Reviewed November 25, 2024

Citation: Sopenko, Nikita. "An index for invertible phases of two-dimensional quantum spin systems." arXiv preprint arXiv:2410.02059 (2024).

Web: https://arxiv.org/abs/2410.02059

Tags: Defects/boundaries, Conformal-field-theory, Fermionic-order, Operator-algebras, SPT/SETs


In this paper, Nikita Sopenko demonstrates how to compute an invariant of invertible phases which is (morally) equal to the Chiral central charge modulo 24.
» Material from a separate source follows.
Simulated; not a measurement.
{"film": "amorphous In–Si oxide (In:Si = 5:1)", "atoms_in_a_cell": {"In": 50, "Si": 10, "O": 95}, "method": "Plane-wave PAW calculations in our DFT code, on periodic amorphous cells of 52 to 72 metal atoms, which a learned potential quenched and r²SCAN relaxed. The other methods are single points there, and the nuclei are at rest. DD-PBE0 has 1/ε∞ of exact exchange, and HISS is a double range-separated hybrid. DD-RSH-CAM has Thomas and Fermi's range here, counting any filled outer d shells, which isn't fitted to ε(q) as the published method's is. In the gaps that share is 0.274 and that range 1.26 Å⁻¹, while for ε∞ DD-PBE0's share is 1.11 over r²SCAN's ε∞ of the cell. The structures are from the one k-point (¼, ¼, ¼), and the levels and masses from a 2×2×2 mesh that includes Γ. Permittivities are by perturbation theory, with the field on a shifted 2×2×2 mesh in r²SCAN, and at that one k-point in DD-PBE0, which lowered a hybrid's ε∞ by 1% in a cell of InGaZnO₄. The middle of the smooth cutoff is at 540 eV, or 510 in the hybrids and 570 in TASK, and the ageing's trials were at 330.", "film's_making": "The film is modelled by 6 cubic and periodic cells of 155 atoms, with no surface and no hydrogen of their own. They're fully oxidised (In at +3, Si at +4), so no cation dopes them, and they have no carriers. A learned potential cooled each from a melt, at 30 K/ps from 1,900 to 700 K, at no pressure. Its cations began mixed at random, and cells so small can't show whether they would separate. r²SCAN relaxed the cells to zero pressure, though a cube keeps a shear stress, mostly of 1 to 2 GPa, and aged them: it put a vacancy (neutral, and +2) or a proton at each O, or a hydride beside each metal atom, relaxed, undid that and relaxed again, and kept forms that were over 0.04 eV lower with no O–O or metal–metal bond. A wider search can still find lower ones. A sputtered or ALD film isn't made so, and its structure may differ.", "definitions": "The gap is from the highest filled level to the lowest empty one. The former is a localised tail state, so it isn't a Tauc gap. An edge's zero is the electrostatic potential within 0.5 Å of the O nuclei, less the free atom's, as a mean. It depends on the PAW datasets, so only changes between films in one method mean anything. Those aren't band offsets, since the zero moves with O's neighbours, as a core level does. The mass is the mean of three at the conduction band's minimum, with no carriers. The ions' part is harmonic and at fixed strain, and one soft mode can raise it greatly, so a film's is its cells' median. A metal atom is bonded to each O within 2.65 Å for In and 2.15 Å for Si. The number of atoms that a state is spread over is the inverse of the sum of their shares' squares. Bragg strength is the mean of the three largest |⟨exp(ik·r)⟩|², and crystal-like atoms are counted by Steinhardt's q₆, each for the more ordered of the cations and the anions. A cell that passed 0.35 or 25% was dropped.", "known_errors": "These tests are of the same methods in amorphous In–Ga–Zn oxides, and not in this film. In one cell of InGaZnO₄, Γ alone gave gaps within 0.05 eV (1.1%) of this mesh's in r²SCAN, TASK, HSE06, PBE0, DD-RSH-CAM and G₀W₀, and finer meshes raised r²SCAN's ε∞ by 0.4%. G₀W₀'s gap there, at Γ, was 21% wider from HSE06 than from r²SCAN. Before any ageing, eight cells of InGaZnO₄ that were three times as large had mean gaps at Γ 11 ± 4% narrower in r²SCAN and 7 ± 2% in HSE06 than eight of 168 atoms (with standard errors). So the gap isn't converged in size, probably since a larger cell holds a deeper tail state. In r²SCAN those cells were 1.3 ± 0.8% denser, and their mean bonds 0.1 to 0.2% longer. For ten cells drawn at random across the films, r²SCAN in VASP (at 600 eV, with its own PAW datasets) gave gaps at Γ 1.2 to 2.7% narrower than our DFT code's, and pressures of 0.8 to 1.1 GPa, which our DFT code's stiffnesses turn into 0.8 to 1.2% more volume. With harder datasets, at 750 eV and Γ alone, one of them had −0.6 GPa.", "lab_check": "No film with a cation other than In, Ga and Zn has been checked against measurements. A check of twelve such films, most of them with Sn, is pending. In amorphous In–Ga–Zn oxides, the same methods' densities were 2.3% off and the peaks of their bond lengths 0.9% (root mean squares). HSE06's gaps there were on average 21% too narrow, which missed our bar of 15%, r²SCAN's 56% and TASK's 25%, while HISS's were 8% too wide, DD-PBE0's 9% and DD-RSH-CAM's 34%. A measured gap is an extrapolated onset, which leaves out the tail states that set these.", "cell": 5, "structure_in_r²SCAN": {"cube's_side_Å": 12.6906, "positions_Å": ["In 2.625 5.265 10.864", "In 0.292 9.940 11.449", "In 5.763 4.827 6.343", "In 3.174 0.636 9.034", "In 10.248 2.189 11.681", "In 3.272 5.271 3.648", "In 0.161 2.803 9.852", "In 1.253 2.372 3.770", "In 7.839 3.803 9.509", "In 12.366 12.459 1.356", "In 7.747 3.781 0.366", "In 3.032 8.260 10.915", "In 7.756 7.720 6.332", "In 1.836 2.894 0.814", "In 7.359 0.795 11.859", "In 9.168 4.481 6.063", "In 0.865 7.901 8.426", "In 3.391 11.486 3.770", "In 12.233 6.220 11.298", "In 0.658 2.151 6.856", "In 11.123 4.983 8.363", "In 7.605 8.017 0.937", "In 10.216 1.627 8.126", "In 9.133 11.799 5.129", "In 4.247 1.350 5.834", "In 8.455 11.712 9.415", "In 12.495 5.367 4.995", "In 11.929 11.561 8.338", "In 10.345 8.472 9.443", "In 2.244 4.928 7.293", "In 9.713 11.138 12.329", "In 10.793 2.247 4.623", "In 6.884 8.500 9.659", "In 10.877 8.866 6.266", "In 0.150 11.756 5.121", "In 11.232 4.576 1.894", "In 1.206 6.374 1.398", "In 4.260 7.725 7.905", "In 6.505 11.049 3.198", "In 3.340 11.972 0.231", "In 5.150 11.103 10.088", "In 4.333 1.644 2.599", "In 1.807 7.947 5.244", "In 7.405 2.740 3.672", "In 10.686 8.205 0.510", "In 2.731 10.737 6.841", "In 4.394 2.057 11.652", "In 6.720 6.050 3.405", "In 5.889 11.197 6.830", "In 12.458 9.392 3.129", "Si 0.554 0.313 11.162", "Si 9.235 0.293 2.415", "Si 8.908 6.177 11.229", "Si 9.866 7.325 3.485", "Si 2.506 9.338 1.250", "Si 4.924 8.639 4.817", "Si 4.382 6.953 0.861", "Si 4.599 3.437 8.588", "Si 7.447 1.655 6.828", "Si 6.459 10.368 0.060", "O 1.243 8.526 1.903", "O 7.497 11.621 0.083", "O 4.696 2.101 9.511", "O 6.394 7.419 7.942", "O 2.892 3.335 2.738", "O 7.212 3.127 6.138", "O 4.022 11.515 8.365", "O 9.028 6.756 0.052", "O 4.701 8.953 9.745", "O 1.540 6.837 11.970", "O 7.267 10.878 5.282", "O 6.683 12.528 10.174", "O 6.119 0.718 6.920", "O 10.708 8.461 2.643", "O 9.490 7.949 4.939", "O 8.163 1.461 2.134", "O 5.578 1.941 4.185", "O 9.935 3.518 0.630", "O 6.853 9.129 11.742", "O 11.919 6.772 9.138", "O 12.685 1.176 5.103", "O 1.364 6.194 3.720", "O 4.033 5.946 6.817", "O 2.875 0.926 4.103", "O 10.734 2.976 9.720", "O 10.789 5.981 3.492", "O 2.563 1.321 7.214", "O 4.847 9.906 3.823", "O 3.691 7.630 4.465", "O 4.187 11.896 5.739", "O 10.223 0.053 1.128", "O 9.386 0.244 11.179", "O 12.575 11.763 10.346", "O 6.112 2.213 0.101", "O 7.544 5.746 5.568", "O 4.453 3.190 6.965", "O 9.252 8.532 7.562", "O 7.111 4.277 2.251", "O 2.393 8.715 7.192", "O 1.003 6.479 6.607", "O 1.512 3.753 5.554", "O 12.215 1.447 11.724", "O 6.860 10.427 8.609", "O 5.170 4.952 4.289", "O 10.296 5.477 10.812", "O 9.949 12.229 8.078", "O 2.264 9.701 12.367", "O 10.764 2.905 6.596", "O 8.616 0.962 5.926", "O 10.235 0.523 3.701", "O 11.806 6.462 0.765", "O 8.097 1.919 8.333", "O 1.463 9.273 9.901", "O 5.899 6.805 1.449", "O 3.347 5.951 1.633", "O 4.977 10.806 12.252", "O 0.412 3.936 8.083", "O 0.619 1.526 1.911", "O 4.253 6.778 11.937", "O 1.233 12.301 12.456", "O 11.564 8.333 11.285", "O 10.921 10.900 5.612", "O 8.441 7.088 2.716", "O 7.638 5.148 11.268", "O 8.611 7.394 10.164", "O 9.225 3.541 4.181", "O 4.942 12.283 2.459", "O 3.137 3.634 12.031", "O 3.838 8.449 1.281", "O 5.962 4.311 8.699", "O 6.353 7.882 4.650", "O 12.109 3.623 3.702", "O 3.862 0.034 10.969", "O 6.474 9.724 1.551", "O 1.572 1.250 10.283", "O 11.853 9.387 8.129", "O 8.228 2.652 11.256", "O 11.768 10.560 0.351", "O 10.940 5.660 6.342", "O 0.634 4.482 10.899", "O 9.598 10.248 10.341", "O 12.556 11.394 3.104", "O 3.393 1.317 0.754", "O 3.207 4.151 9.056", "O 1.894 10.364 4.811", "O 9.040 4.778 8.164", "O 2.617 10.822 1.886", "O 12.283 1.114 8.351", "O 8.495 11.634 2.994", "O 0.553 4.405 1.256", "O 12.485 8.438 4.960", "O 9.122 9.457 0.654", "O 0.860 11.618 7.072", "O 2.674 6.813 9.300", "O 4.839 9.241 6.361"], "greatest_shear_stress_from_being_held_cubic_GPa": 1.6}, "network_in_r²SCAN": {"percent_of_atoms_by_their_number_of_bonds": {"In": {"4": 2, "5": 50, "6": 48}, "Si": {"4": 100}, "O": {"2": 3, "3": 64, "4": 33}}, "bonds'_quartiles_Å": {"In–O": [2.107, 2.155, 2.224], "Si–O": [1.626, 1.632, 1.641]}, "percent_of_linked_polyhedra_that_share": {"a corner": 75, "an edge": 25, "a face": 1}, "radius_of_a_cell's_widest_void_to_the_nuclei_Å": 2.5, "Bragg_strength": 0.17, "percent_of_crystal-like_atoms": 5, "mean_Bader_charges_e": {"In": 1.96, "Si": 3.31, "O": -1.38}}, "edge_states_in_HSE06": {"highest_filled": {"atoms_that_it_is_spread_over": 3, "percent_on": {"In": 4, "Si": 0, "O": 96}}, "lowest_empty": {"atoms_that_it_is_spread_over": 134, "percent_on": {"In": 44, "Si": 2, "O": 53}}}, "warnings_on_these_values": ["permittivities: soft_polar_mode", "DD-PBE0's ε∞: coarse_field_mesh"], "values": {"gap, in eV": {"r²SCAN": 1.48, "TASK": 2.48, "HSE06": 2.53, "HISS": 3.5, "DD-PBE0": 3.47, "DD-RSH-CAM": 4.18}, "valence edge against a reference at the O atoms, in eV": {"r²SCAN": -10.4, "TASK": -10.97, "HSE06": -11.19, "HISS": -12.24, "DD-PBE0": -11.78, "DD-RSH-CAM": -12.52}, "conduction edge against a reference at the O atoms, in eV": {"r²SCAN": -8.92, "TASK": -8.49, "HSE06": -8.66, "HISS": -8.74, "DD-PBE0": -8.31, "DD-RSH-CAM": -8.34}, "electron's effective mass, in m₀": {"r²SCAN": 0.246, "TASK": 0.296, "HSE06": 0.263}, "optical permittivity ε∞": {"r²SCAN": 4.01, "DD-PBE0": 3.63}, "ions' part of the static permittivity": {"r²SCAN": 9.4}, "density, in g/cm³": {"r²SCAN": 6.13}, "mean In–O bond, in Å": {"r²SCAN": 2.177}, "mean Si–O bond, in Å": {"r²SCAN": 1.632}, "mean number of bonds of In": {"r²SCAN": 5.46}, "mean number of bonds of Si": {"r²SCAN": 4.0}, "mean number of bonds of O": {"r²SCAN": 3.29}}, "ageing_in_r²SCAN": {"trials": 928, "distinct_lower_forms_found,_summed_over_their_rounds": 13, "lower_forms_taken": 2, "each_cell's_fall_in_energy_eV": [1.58], "like_trials_afterwards_at_random_sites": 24, "falls_of_over_0.04_eV_in_those": []}, "note_on_the_runs": "A run of the ageing, or of its test, holds up to about 50 relaxations, of which only the longest gives the steps and atoms below. A figure in a warning there is one run's.", "run_times": ["anneals by molecular dynamics, and relaxations with a learned potential, and not DFT, 3 runs (155 atoms): 42 to 335 s each on one shared H100.", "r²SCAN relaxation of the atoms and the volume, in our DFT code, 3 runs (155 atoms): 39 to 252 s each on 16 vCPUs (AMD EPYC, Intel Xeon).", "rough r²SCAN relaxations that age the cell, in our DFT code, 310 runs (154 to 156 atoms): 174 to 2,349 s each on 8 vCPUs (AMD EPYC, Intel Xeon).", "r²SCAN relaxations of the ageing's lower forms, in our DFT code, 2 runs (155 atoms): 346 to 676 s each on 16 vCPUs (AMD EPYC, Intel Xeon).", "permittivities by perturbation theory, in r²SCAN and then DD-PBE0, in our DFT code (155 atoms): 72 s on one H100.", "single points in r²SCAN, TASK, HSE06, HISS, DD-PBE0, DD-RSH-CAM, with the search for lower states, in our DFT code (155 atoms): 190 s on one H100.", "effective masses by perturbation theory, in r²SCAN, TASK and HSE06, in our DFT code (155 atoms): 21 s on one H100.", "r²SCAN relaxations that test the cell's ageing, in our DFT code (156 atoms): 3,206 s on 16 vCPUs (Intel Xeon)."]}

The main idea of this paper, in my mind, is quite beautiful. How do you find invariants to distinguish invertible phases from the trivial phase? What you can do is consider a stack of N layers of the system. This has a canonical S_N symmetry from layer permutation. It can be that the phase is a non-trivial S_N SPT! SPTs are classified by cohomology, and thus there should be an invariant in H^3(S_N, U(1)) corresponding to the phase for all N. It just so happens that the cohomology groups H^3(S_N, U(1)) stabilize for large N. In particular, H^3(S_N,U(1)) is isomorphic to Z/12 + Z/2 + Z/2 for all N>=6. Thus, we get a canonical Z/12 + Z/2 + Z/2 -valued invariant for topological phases.

Much of this paper is devoted to a proper setup of invertible phases using the operator-algebra language. Using these operator algebras there is a nice way of computing a quantity which is more manifestly related to chiral central charge, and then relating this invariant to the H^3(S_N,U(1)) value. The conclusion is that the value in Z/12 + Z/2 + Z/2 exactly determines the chiral central charge modulo 24.

The idea that the chiral central charge is related to genons is not new. It is due to Andrey Gromov:

> Gromov, Andrey. "Geometric defects in quantum Hall states." Physical Review B 94.8 (2016): 085116.

Sopenko also discusses his invariant in the context of fermionic phases, and uses it to prove that free fermion systems with non-zero Chern number v mod 48 are in a non-trivial invertible phase.